# Task details
Each record that follows should be reproduced in full, character for character.

*** Task input Section Begins ***

Calculated properties

In the lab, InTe (TlSe type, tetragonal, I4/mcm) at ambient pressure shows a = 8.437, c = 7.139 Å. In the lab, InTe (tetragonal, I4/mcm) at ambient pressure shows a density of 6.29 g/cm³. We ran DFT (PBE) on tetragonal InTe (at 8 gigapascals) (remark: doubtful: the k-mesh, or the interpolation on it, may be too coarse) and found that its lattice constant a is 7.744 Å, its lattice constant c is 7.053 Å, its density is 7.613 g/cm³, its mean distance to the nearest neighbour is 2.956 Å, its shortest distance from Te to its first shell of neighbours is 2.842 Å and its longest distance from Te to its first shell of neighbours is 2.842 Å.
We ran DFT (PBE) on a 2D form of CaH₄ZnO₄ (remark: doubtful) and found that its hole mass (harmonic mean over directions) is 1.305 m_e.
We ran DFT (PBE) on InGaN2 [P3m1] (-3% biaxial strain in the (11-20) plane) and found that its energy relative to the unstrained cell is 21.40 meV/atom and its mean in-plane stress, positive in tension is -8.066 GPa.
We ran DFT (PBEsol) on HfW₂NbO₈ [P2/m] and found that its density of states within about 0.4 eV of the Fermi level is 0.448 states/eV per atom.
We ran rSCAN on Au₃CuSn₄ [P3̄m1] and found that its density of states within about 0.2 eV of the Fermi level is 0.329 states/eV per atom.
When PbCd₂S₃ [Cc] (uniaxially strained by -3.6% along [010]) is calculated with DFT (PBEsol), the electron effective mass is 0.61 electron masses.
We ran PW91 on HfNiGe₂Si₂ [F222] (cell parameters taken from TiNiGe₂Si₂) and found that its density of states within about 0.2 eV of the Fermi level is 0.532 states/eV per atom.
We ran HSE06@PBE on TaNbO₅ [Pmn2₁] and found that its theoretical smallest direct gap is 4.773 eV.
When NiAs-type SnCu (uniaxially strained by +0.75% along [0001]) is calculated with DFT (PBEsol) (remark: doubtful), the energy relative to the unstrained cell is 0.749 meV/atom.
When AlInO3 [R32] is calculated with SevenNet-0 (machine-learned potential), the lowest optical phonon at the zone centre (negative if imaginary) is 140.0 cm⁻¹.
When KErH₂ [P3̄m1] is calculated with MACE-MPA-0 (machine-learned potential), the lowest optical phonon at the zone centre (negative if imaginary) is -48.34 cm⁻¹.
We ran PBE+D3(BJ) on ordered AlTe₀.₅Se₀.₂₅S₀.₂₅ [P3m1] ((0001) biaxial strain, ε = +3%) and found that its energy relative to the unstrained cell is 13.56 meV/atom and its mean in-plane stress, positive in tension is 2.623 GPa.
When LaH₂F [P6/mmm] is calculated with PW91 (remark: without LO-TO splitting), the highest zone-center phonon is 1108 cm⁻¹.
We ran DFT (PBEsol) on HfTiVN₃ [I4mm] ((001) biaxial strain, ε = +1%) and found that its volume is 10 Å³ per atom.
We ran optB88-vdW on ordered BaZr₀.₅Ti₀.₅O₃ [P4/mmm] and found that its theoretical smallest direct gap is 2.042 eV.
When RuMoN₂ [P3̄m1] is calculated with MACE-MPA-0 (machine-learned potential) (remark: without LO-TO splitting), the highest zone-center phonon is 473 cm⁻¹.
When InGa₃Al₂N₆ [P4̄m2] is calculated with PET-OMat-S (machine-learned potential) (remark: without LO-TO splitting), the highest zone-center phonon is 751 cm⁻¹.
When ordered In₀.₅Ga₀.₅S [P3̄m1] is calculated with optB88-vdW, the formation energy is -0.7 eV per atom.
We ran DFT (PBE) on Ge-IV ((110) biaxial strain, ε = +3%) and found that its theoretical band gap is 0.0 eV.
We ran PBEsol+SOC on MnP-type NiGe (+2.25% shear, axes [001] and [010]) (remark: doubtful: the k-mesh, or the interpolation on it, may be too coarse) and found that its density of states within about 0.2 eV of the Fermi level is 0.309 states/eV per atom.
We ran DFT (PBE) on HfTi₆C₇ [R3̄m] ((0001) biaxial strain, ε = -3%) and found that its volume is 10 Å³ per atom.
Experiment gives Zr0.5Ti0.5Se2 (P2/m) at ambient pressure a volume of 23.13 Å³/atom (diffraction). When ordered Zr₀.₅Ti₀.₅Se₂ [P4̄m2] (at 1 gigapascals) is calculated with PET-OMAD-S (machine-learned potential), the volume is 22 Å³ per atom.
When WTi₃O₈ [Cmmm] is calculated with revPBE, the largest spin moment on one atom is 0.264 μB.
We ran revPBE on Cd2InN [Cmcm] and found that its volume is 21 Å³ per atom.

*** Task input Section Ends ***

# The answer
Calculated properties

In the lab, InTe (TlSe type, tetragonal, I4/mcm) at ambient pressure shows a = 8.437, c = 7.139 Å. In the lab, InTe (tetragonal, I4/mcm) at ambient pressure shows a density of 6.29 g/cm³. We ran DFT (PBE) on tetragonal InTe (at 8 gigapascals) (remark: doubtful: the k-mesh, or the interpolation on it, may be too coarse) and found that its lattice constant a is 7.744 Å, its lattice constant c is 7.053 Å, its density is 7.613 g/cm³, its mean distance to the nearest neighbour is 2.956 Å, its shortest distance from Te to its first shell of neighbours is 2.842 Å and its longest distance from Te to its first shell of neighbours is 2.842 Å.
We ran DFT (PBE) on a 2D form of CaH₄ZnO₄ (remark: doubtful) and found that its hole mass (harmonic mean over directions) is 1.305 m_e.
We ran DFT (PBE) on InGaN2 [P3m1] (-3% biaxial strain in the (11-20) plane) and found that its energy relative to the unstrained cell is 21.40 meV/atom and its mean in-plane stress, positive in tension is -8.066 GPa.
We ran DFT (PBEsol) on HfW₂NbO₈ [P2/m] and found that its density of states within about 0.4 eV of the Fermi level is 0.448 states/eV per atom.
We ran rSCAN on Au₃CuSn₄ [P3̄m1] and found that its density of states within about 0.2 eV of the Fermi level is 0.329 states/eV per atom.
When PbCd₂S₃ [Cc] (uniaxially strained by -3.6% along [010]) is calculated with DFT (PBEsol), the electron effective mass is 0.61 electron masses.
We ran PW91 on HfNiGe₂Si₂ [F222] (cell parameters taken from TiNiGe₂Si₂) and found that its density of states within about 0.2 eV of the Fermi level is 0.532 states/eV per atom.
We ran HSE06@PBE on TaNbO₅ [Pmn2₁] and found that its theoretical smallest direct gap is 4.773 eV.
When NiAs-type SnCu (uniaxially strained by +0.75% along [0001]) is calculated with DFT (PBEsol) (remark: doubtful), the energy relative to the unstrained cell is 0.749 meV/atom.
When AlInO3 [R32] is calculated with SevenNet-0 (machine-learned potential), the lowest optical phonon at the zone centre (negative if imaginary) is 140.0 cm⁻¹.
When KErH₂ [P3̄m1] is calculated with MACE-MPA-0 (machine-learned potential), the lowest optical phonon at the zone centre (negative if imaginary) is -48.34 cm⁻¹.
We ran PBE+D3(BJ) on ordered AlTe₀.₅Se₀.₂₅S₀.₂₅ [P3m1] ((0001) biaxial strain, ε = +3%) and found that its energy relative to the unstrained cell is 13.56 meV/atom and its mean in-plane stress, positive in tension is 2.623 GPa.
When LaH₂F [P6/mmm] is calculated with PW91 (remark: without LO-TO splitting), the highest zone-center phonon is 1108 cm⁻¹.
We ran DFT (PBEsol) on HfTiVN₃ [I4mm] ((001) biaxial strain, ε = +1%) and found that its volume is 10 Å³ per atom.
We ran optB88-vdW on ordered BaZr₀.₅Ti₀.₅O₃ [P4/mmm] and found that its theoretical smallest direct gap is 2.042 eV.
When RuMoN₂ [P3̄m1] is calculated with MACE-MPA-0 (machine-learned potential) (remark: without LO-TO splitting), the highest zone-center phonon is 473 cm⁻¹.
When InGa₃Al₂N₆ [P4̄m2] is calculated with PET-OMat-S (machine-learned potential) (remark: without LO-TO splitting), the highest zone-center phonon is 751 cm⁻¹.
When ordered In₀.₅Ga₀.₅S [P3̄m1] is calculated with optB88-vdW, the formation energy is -0.7 eV per atom.
We ran DFT (PBE) on Ge-IV ((110) biaxial strain, ε = +3%) and found that its theoretical band gap is 0.0 eV.
We ran PBEsol+SOC on MnP-type NiGe (+2.25% shear, axes [001] and [010]) (remark: doubtful: the k-mesh, or the interpolation on it, may be too coarse) and found that its density of states within about 0.2 eV of the Fermi level is 0.309 states/eV per atom.
We ran DFT (PBE) on HfTi₆C₇ [R3̄m] ((0001) biaxial strain, ε = -3%) and found that its volume is 10 Å³ per atom.
Experiment gives Zr0.5Ti0.5Se2 (P2/m) at ambient pressure a volume of 23.13 Å³/atom (diffraction). When ordered Zr₀.₅Ti₀.₅Se₂ [P4̄m2] (at 1 gigapascals) is calculated with PET-OMAD-S (machine-learned potential), the volume is 22 Å³ per atom.
When WTi₃O₈ [Cmmm] is calculated with revPBE, the largest spin moment on one atom is 0.264 μB.
We ran revPBE on Cd2InN [Cmcm] and found that its volume is 21 Å³ per atom.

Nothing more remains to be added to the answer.